You can’t, of course. He died on June 11, 1979. But that hasn’t put a dent in Wayne’s popularity.
Each year since 1994, Harris Poll has conducted a survey to find out who are America’s favorite movie stars. This year John Wayne came in second to Denzel Washington — a neat trick since, as I pointed out Wayne is dead while Washington is alive.
And Wayne is moving up. Last year he was No. 7 on the list.
John Wayne is the only movie start to appear on the Harris Poll list every year since the poll began 21 years ago.
I bring this up because Father’s Day is approaching. And for me, somehow, Father’s Day and John Wayne go together.
Maybe I associate the two because the first time my father ever took me to the movies we saw “Wake of the Red Witch,” A high-seas. South Sea adventure in which John Wayne battled bad guys, giant clams and octopusses (octopi?).
There were no witches. And though I liked the movie a lot, I remember being slightly disappointed that Red Witch was the name of a ship.
But it’s not just me who is a John Wayne fan. Which is why I brought up the Harris Poll.
There is something about the appeal of John Wayne that just won’t die and is unique to any other movie star. John Wayne movies are all over TV. And one station, MoviesTV, devotes each Monday to John Wayne films.
A few years ago when America had bookstores, I was browsing in one. In the movies section there was a display of John Wayne DVDs.
Sell many John Wayne movies? I asked the clerk.
“Oh yes,” he replied. “All the time. It’s amazing.”
For any actor. But for a long-dead actor? Positively supernatural.
I’m not smart enough or educated enough to explain John Wayne’s enduring popularity.
I know that — despite the claims of after-all-these- years angry hippies — John Wayne was a really fine actor.

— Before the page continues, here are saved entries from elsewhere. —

Predictions of a model fitted to DFT for real and hypothetical materials.

We ran ML-r²SCAN+rVV10 on the Ta$_{2}$Se/1L MoSe$_{2}$ contact and found that its unrelaxed separation energy per unit area is 0.3 J m⁻². When monolayer PdSe2 on Ir(110) is calculated with ML-r²SCAN+rVV10, the unrelaxed separation energy per unit area is 3.3 J m⁻². When the ZrC(100)/1L MoS$_{2}$ contact is calculated with ML-r²SCAN+rVV10, the unrelaxed separation energy per unit area is 0.6 J m⁻². We ran ML-r²SCAN+rVV10 on monolayer ZrSe3 on Cu(100) and found that its unrelaxed separation energy per unit area is 1.6 J m⁻². When the NbN(100)/1L ZrS$_{2}$ contact is calculated with ML-r²SCAN+rVV10, the unrelaxed separation energy per unit area is 1.7 J m⁻². We ran ML-r²SCAN+rVV10 on the Y(10$\bar{1}$0)/1L phosphorene contact and found that its unrelaxed separation energy per unit area is 4.5 J m⁻². When the Ru(0001)/1L PtSe$_{2}$ contact is calculated with ML-r²SCAN+rVV10, the unrelaxed separation energy per unit area is 1.9 J m⁻². We ran ML-r²SCAN+rVV10 on the PdTe$_{2}$/1L SnSe$_{2}$ contact and found that its unrelaxed separation energy per unit area is 0.3 J m⁻².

Values estimated by a neural network for possibly hypothetical materials (not first-principles results).

crystal & theory & remark & result \\
\hline
Pm-3m RbCaF3(100) on Fd-3m Si(111), fit 4 & ML-r2SCAN+rVV10 with HSE06 band edges & - & valence band offset of RbCaF$_{3}$ with respect to Si -5.3 eV \\
Bi$_{2}$Ti$_{4}$O$_{11}$(100) on a Bi$_{2}$TeO$_{6}$(010) substrate & ML-r2SCAN+rVV10 with HSE06 band edges & - & valence band offset of Bi$_{2}$Ti$_{4}$O$_{11}$ with respect to Bi$_{2}$TeO$_{6}$ 0.2 eV \\
Ia-3 Pr2O3(110) on R3m MoS2(0001) & ML-r2SCAN+rVV10 with HSE06 band edges & 4f levels left out & valence band offset of Pr$_{2}$O$_{3}$ with respect to MoS$_{2}$ -0.2 eV \\
PbTe(100) on a Ta$_{3}$N$_{5}$(001) substrate & ML-r2SCAN+rVV10 with HSE06 band edges & - & valence band offset of PbTe with respect to Ta$_{3}$N$_{5}$ 0.7 eV \\
ScN(100) on a rhombohedral LaAlO$_{3}$(01$\bar{1}$2) substrate & ML-r2SCAN+rVV10 with HSE06 band edges & - & valence band offset of ScN with respect to LaAlO$_{3}$ 2.1 eV \\
SrMg$_{2}$Sb$_{2}$(0001) on a MgF$_{2}$(100) substrate & ML-r2SCAN+rVV10 with HSE06 band edges & - & valence band offset of SrMg$_{2}$Sb$_{2}$ with respect to MgF$_{2}$ 7.0 eV \\
rhombohedral LiCoO2 (10-14)/orthorhombic PbZrO3 (001) junction & ML-r2SCAN+rVV10 with HSE06 band edges & - & valence band offset of LiCoO$_{2}$ with respect to PbZrO$_{3}$ 0.1 eV \\
CsN$_{3}$(110) on a V$_{2}$O$_{5}$(001) substrate & ML-r2SCAN+rVV10 with HSE06 band edges & - & valence band offset of CsN$_{3}$ with respect to V$_{2}$O$_{5}$ 1.9 eV \\
Pnma Sb2Se3(100) on F-43m ScNiSb(100) & ML-r2SCAN+rVV10 with HSE06 band edges & - & valence band offset of Sb$_{2}$Se$_{3}$ with respect to ScNiSb -1.0 eV \\
cubic ZnS(111)A on a HfSe$_{2}$(0001) substrate & ML-r2SCAN+rVV10 with HSE06 band edges & - & valence band offset of ZnS with respect to HfSe$_{2}$ 0.1 eV \\
hexagonal MoTe$_{2}$(0001) on a CaMg$_{2}$As$_{2}$(0001) substrate & ML-r2SCAN+rVV10 with HSE06 band edges & - & valence band offset of MoTe$_{2}$ with respect to CaMg$_{2}$As$_{2}$ -0.9 eV \\
ferroelectric orthorhombic ZrO$_{2}$(210) on a SiSe$_{2}$(110) substrate & ML-r2SCAN+rVV10 with HSE06 band edges & - & valence band offset of ZrO$_{2}$ with respect to SiSe$_{2}$ -0.9 eV \\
Output of a DFT surrogate for materials that may not exist (not simulated directly)

Within ML-r2SCAN+rVV10, P42/mnm MoO2(101) on P-3m1 Ge2Sb2Te5(0001) (remark: this method failed a lab check) is found to have a work of separation per unit area of 0.6 J/m^2.

tetragonal Pt3Ge(112) on top of orthorhombic Pd3B(010) was studied in ML-r2SCAN+rVV10 (remark: this method failed a lab check), where its work of separation per unit area equals 3.4 J/m^2.

Fm-3m Al(111) on R-3m Ba2NF(10-11) was studied in ML-r2SCAN+rVV10 (remark: this method failed a lab check), where its work of separation per unit area equals 0.9 J/m^2.

Within ML-r2SCAN+rVV10, orthorhombic Nb2C(100) on top of rhombohedral Al2O3(01-12) (remark: this method failed a lab check) is found to have a work of separation per unit area of 2.0 J/m^2.

Within ML-r2SCAN+rVV10, Fm-3m SrS(100) on P3121 Se(10-10) (remark: this method failed a lab check) is found to have a work of separation per unit area of 0.4 J/m^2.

Cmcm BaPd(010) on I-42d CuInS2(101) was studied in ML-r2SCAN+rVV10 (remark: this method failed a lab check), where its work of separation per unit area equals 1.4 J/m^2.

cubic FeNi3(110) on top of monoclinic ScAl3N4(010) [wurtzite (11-20)] was studied in ML-r2SCAN+rVV10 (remark: this method failed a lab check), where its work of separation per unit area equals 2.3 J/m^2.

Within ML-r2SCAN+rVV10, P42/mnm RuO2(100) on Pm-3m LiTl(110) (remark: this method failed a lab check) is found to have a work of separation per unit area of 2.4 J/m^2.

tetragonal Pd4S(001) on top of tetragonal BaTiO3(210) was studied in ML-r2SCAN+rVV10 (remark: this method failed a lab check), where its work of separation per unit area equals 1.6 J/m^2.

SiO2(100) (P4_12_12) on top of orthorhombic Na2PtO2(011) was studied in ML-r2SCAN+rVV10 (remark: this method failed a lab check), where its work of separation per unit area equals 2.2 J/m^2.

hexagonal NbN(10-10) on top of tetragonal SrS2(112) was studied in ML-r2SCAN+rVV10 (remark: this method failed a lab check), where its work of separation per unit area equals 0.8 J/m^2.

Within ML-r2SCAN+rVV10, orthorhombic Ag2GeS3(100) on top of tetragonal BaTiO3(100) (remark: this method failed a lab check) is found to have a work of separation per unit area of 0.6 J/m^2.

tetragonal BaTiO3(100) on top of rhombohedral Ba2BiSbO6(11-20) was studied in ML-r2SCAN+rVV10 (remark: this method failed a lab check), where its work of separation per unit area equals 1.4 J/m^2.

Within ML-r2SCAN+rVV10, bct Pa(110) on top of monoclinic ScTaO4(110) (remark: this method failed a lab check) is found to have a work of separation per unit area of 1.8 J/m^2.

rock-salt GdSb(100) on top of half-Heusler NbFeSb(100) was studied in ML-r2SCAN+rVV10 (remark: this method failed a lab check), where its work of separation per unit area equals 2.1 J/m^2.

Within ML-r2SCAN+rVV10, R-3m Sr3V2O8(01-12) on I-4 ZnGa2Te4(001), fit 2 (remark: this method failed a lab check) is found to have a work of separation per unit area of 0.8 J/m^2.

And I know he made some of the greatest movies of all time.
More than that, though, there is something about him I have to leave to scholars, something about archetypes, symbolism, heroism and the myth of the American frontier.
But for the purposes of this column, for the purposes of Father’s Day, what I want to say is that 10-to-1 your father likes John Wayne.
I bet your dad would like nothing better than to sit back for a couple of hours on Father’s Day — or any day — and watch a John Wayne movie. Maybe watch it with you.
And fathers being fathers, chances are his electronic know-how stopped with DVDs.
There are many, many John Wayne movies on DVD. They make a nice Father’s Day gift. Need suggestions?
Here are a few of my favorites, “The Searchers,” “The Man Who Shot Liberty Valance,” “True Grit,” “Fort Apache,” “The Quiet Man,” “Hondo,” “Red River,” “The Shootist,” “Stagecoach.”
I could go on. Wayne made more than 200 films. But this is a good start.
Come Father’s Day, I may sneak a peek at “Wake of the Red Witch.”
Of course, I have it on DVD.
Oh, yes, the other movie stars placing in this year’s Harris Poll are (in order after Washington and Wayne) Brad Pitt, Johnny Depp, Tom Hanks, Clint Eastwood, Jennifer Lawrence, Meryl Streep, Harrison Ford and Angelina Jolie.